Let us remove ourselves from the Harper agenda and build a better Canada, not a more hostile one.
In consideration of NATO, Russia, and U.S. efforts at retaining control of global power, I would hope but not expect that any well informed individual would be considering data not used by the mainstream media in presenting events in Syria and the wider MiddleEast. It is a stew of many rotten components, a true potpourri of geopolitical events.
Everyone should be aware of the Russian jet shot down by a Turkish F-16. While it may have strayed into Turkish space, it was shot down over Syria as admitted by the Pentagon and as witnessed by the pilots parachute killing and retrieval. Two years previously, Turkey had complained about Syria downing one of its jets in Syrian airspace, saying under international rules and policies that the pilot should have been warned off and allowed to return to Turkey. Two Russian planes entered Israeli airspace without being shot down, but turned back after a warning. Similarly, two Israeli planes turned back from Syria’s air space after Russia shut down their communications electronically and warned them to turn back.

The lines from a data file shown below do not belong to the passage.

| Formula | Symmetry | Theory | Result |
|---|---|---|---|
| PbCoSiO4 | P2_1 | r2SCAN+U | MFP above which phonons contribute half of κL at 300 K from the Boltzmann transport equation with r²SCAN+U 21.2 nm; four-phonon contribution to the total scattering rate of heat-carrying phonons at 300 K (BTE, r2SCAN+U) 25.4 % |
| Fe4O3F5 | Cmcm | r2SCAN+U | MFP above which phonons contribute half of κL at 300 K from the Boltzmann transport equation with r²SCAN+U 19.0 nm; four-phonon contribution to the total scattering rate of heat-carrying phonons at 300 K (BTE, r2SCAN+U) 8.5 % |
| Cu2NiO3 | Pmmn | r2SCAN+U | MFP above which phonons contribute half of κL at 300 K from the Boltzmann transport equation with r²SCAN+U 107.4 nm; four-phonon contribution to the total scattering rate of heat-carrying phonons at 300 K (BTE, r2SCAN+U) 6.9 %; increase in κL for isotopically pure versus natural material at 300 K in r2SCAN+U 1.9 % |
| LuNiO3 perovskite | P2_1/c | r2SCAN+U | MFP above which phonons contribute half of κL at 300 K from the Boltzmann transport equation with r²SCAN+U 47.5 nm; four-phonon contribution to the total scattering rate of heat-carrying phonons at 300 K (BTE, r2SCAN+U) 7.0 % |
| MnSeO3 | Pnma | r2SCAN+U | MFP above which phonons contribute half of κL at 300 K from the Boltzmann transport equation with r²SCAN+U 11.6 nm; four-phonon contribution to the total scattering rate of heat-carrying phonons at 300 K (BTE, r2SCAN+U) 5.7 % |
| GdTiO3 | Pnma | r2SCAN+U | MFP above which phonons contribute half of κL at 300 K from the Boltzmann transport equation with r²SCAN+U 53.2 nm; four-phonon contribution to the total scattering rate of heat-carrying phonons at 300 K (BTE, r2SCAN+U) 5.6 % |
| FeNbO4 | C2/m | r2SCAN+U | MFP above which phonons contribute half of κL at 300 K from the Boltzmann transport equation with r²SCAN+U 48.8 nm; four-phonon contribution to the total scattering rate of heat-carrying phonons at 300 K (BTE, r2SCAN+U) 6.5 % |
| CrHfSbO6 | Pnc2 | r2SCAN+U | MFP above which phonons contribute half of κL at 300 K from the Boltzmann transport equation with r²SCAN+U 132.1 nm; four-phonon contribution to the total scattering rate of heat-carrying phonons at 300 K (BTE, r2SCAN+U) 2.1 % |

Computed values

PET-OMAD-S (machine-learned potential) predicts that a vanadium atom occupying a Nb lattice site in NbSi$_{2}$ (#151) (1 in 9) has a ΔE$_{sub}$ of 0.41 eV.
PBE predicts that a $\mathrm{Sr_{Ba}}$ center in BaPbZr$_{2}$O$_{6}$ (#25) (1 in 4) has a ΔE$_{sub}$ of 0.04 eV.
SCAN predicts that Cd substituting for Li in RbLi2H3 (P-3m1) (1 in 8) (remark: doubtful: it includes the strain energy of another functional's geometry) has a ΔE$_{sub}$ of 2.16 eV.
LDA predicts that a $\mathrm{Ru_{Ir}}$ center (next to 2 Ir, 2 Ni and 6 Si) in Ir$_{2}$PtNiSi$_{4}$ (#6) (1 in 8) (remark: doubtful: it includes the strain energy of another functional's geometry) has a ΔE$_{sub}$ of 0.44 eV.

Regardless, it is most likely that Turkey, with the knowledge of the U.S. (Turkey would not engage Russia on its own without the U.S. knowing and perhaps even participating surreptitiously) was attempting to draw Russia into a larger conflict with NATO backing.

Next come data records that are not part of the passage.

Calculated properties

Task: estimate the r2SCAN result for Cs2OsO4F2 in Cmc2_1.
Answer: density 5.24 g/cm³, energy above competing phases -73 meV/atom and cohesive energy 4.42 eV/atom

Q: What does HSE06 give for Sr2BiTaO6 (strontium bismuth tantalum oxide) in P2_1/c?
A: The net magnetic moment is 0.0 μB per atom.

Task: estimate the r2SCAN result for In2Sb(PO4)3 in P63.
Answer: formation energy -2.2 eV per atom

Q: What does r2SCAN give for AlPBr4Cl4 in P-4m2?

Why? In order to protects its oil wealth that it is transporting from Islamic State (IS) and selling on the black market. In order to have an excuse to invade northern Syria and provide a no-fly safe haven for its IS allies trying to take down Assad, in order to keep its lines of communication and supply open for IS and its allies, and ultimately to bring NATO into conflict with Russia/Syria in order to have backup for these plans.
Well, Turkey did get their no fly zone, but it is being provided by the Russians. They are now arming their planes with offensive missiles and have brought the S-400 missile system to their air bases (yes, now plural) in Syria, at the same time supplying Syria with the older S-300, in itself an effective missile defense system.
Russia stepped up its bombardment of IS oil facilities in response. Farcically, the U.S. started bombing some oil tankers after Russia’s attacks, as if they had not seen these masses of trucks with their satellite and drone spy cameras well before Russia got to them.
Canada at war—again—for the U.S.—again
Russia, alongside the Syrian government, is the only legal entity in Syria as per UN and other international regulations. Canada is “training” the Kurds in northern Iraq, and although we have stopped our planes from bombing, are still complicit with aerial attacks as they continue to use spy planes and refueling planes for the U.S.
It gets tricky. Canada is supporting the Kurds directly. Turkey wants to destroy the Kurdish initiatives partly to protect its oil money, partly to protect its internal stability, partly to remain as guardian of the border between Turkey and Syria. Turkey is Canada’s NATO ally and thus is fighting against itself with the Kurds.
It is probably a good thing to support the Kurdish forces, but it needs to be nuanced to understand Russia is now the dominant power in the country and is making good progress towards securing the borderlands, eliminating the IS supply routes, and the IS oil chain. Canada is not doing this in order for the Kurds to have an independent country, or if that is one of the rationales, then again we would be butting heads with Turkish intentions which are to destroy Kurdish nationalism.
Our best buddies
Consider our allies in this mess. As above, Turkey is one of them, making stupid and costly geopolitical mistakes, vying to become a born again Caliphate even if subservient to NATO and the U.S.
Another wonderful ally is Saudi Arabia. Ironically they are suffering financially from the oil price drop that they initiated more so than Canada, the U.S., or Russia. This great ally is the one that supports the Sunni terrorists of IS, and before that al-Qaeda, and back towards the Taliban and mujahedeen. This ally has no democracy, is a feudal theocratic state that beheads people without due process of law (about 150 so far this year), along with amputations and stonings—Harper should be warned about their “barbaric cultural practices”. The Saudis have attacked Yemen without success, creating more chaos and creating more space for al-Qaeda to find a home (hmmm…perhaps that is their ultimate goal).
Another ally needing reconsideration is Israel. Trudeau has said that he intends to look into the “roots” of terror and those roots lie deep within Israel. Like Canada, Israel is a colonial-settler state; like Canada, Israel has separate rules and regulations for the indigenous population; like Canada, Israel is separating the two peoples (although in Canada racial distinctions are obvious and in Israel the indigenous people are of the same race) on ‘reservations’.
Israel constantly plays the “terror” narrative, creating the storyline that best suits their domestic agenda of ethnic cleansing. Much has been written about this and it is not the purpose here to go over all the information that could well be researched by someone truly interested in moving beyond the Israeli narrative.
Having accepted an invitation from Netanyahu to visit Israel, then reiterating the line that Canada has had strong relations with Israel over the past decades, Trudeau will probably fall in line with western geopolitical determinants and continue to support Israel while breathing a few platitudes about the needs of Palestinians. I would hope for a more, but expect only the status quo—which upon reflection may well play out with our own indigenous population.
The Liberals have certainly provided a fresh face on the international stage. They have provided much more amicable words so far with foreign relations. Whether they provide any real actual fresh change is yet to be seen.
Post Script on Saudi Arabia
From Bloomberg News, the Saudis are importing all of their wheat crop needs as their two decades old program to grow their own has seriously depleted the aquifers supplying the water. As part of this they have bought a majority stake into the Former Canadian Wheat Board for $250 million (CAN). Great work, Mr. Harper, you certainly know how to choose our allies—but will the Liberals do any better?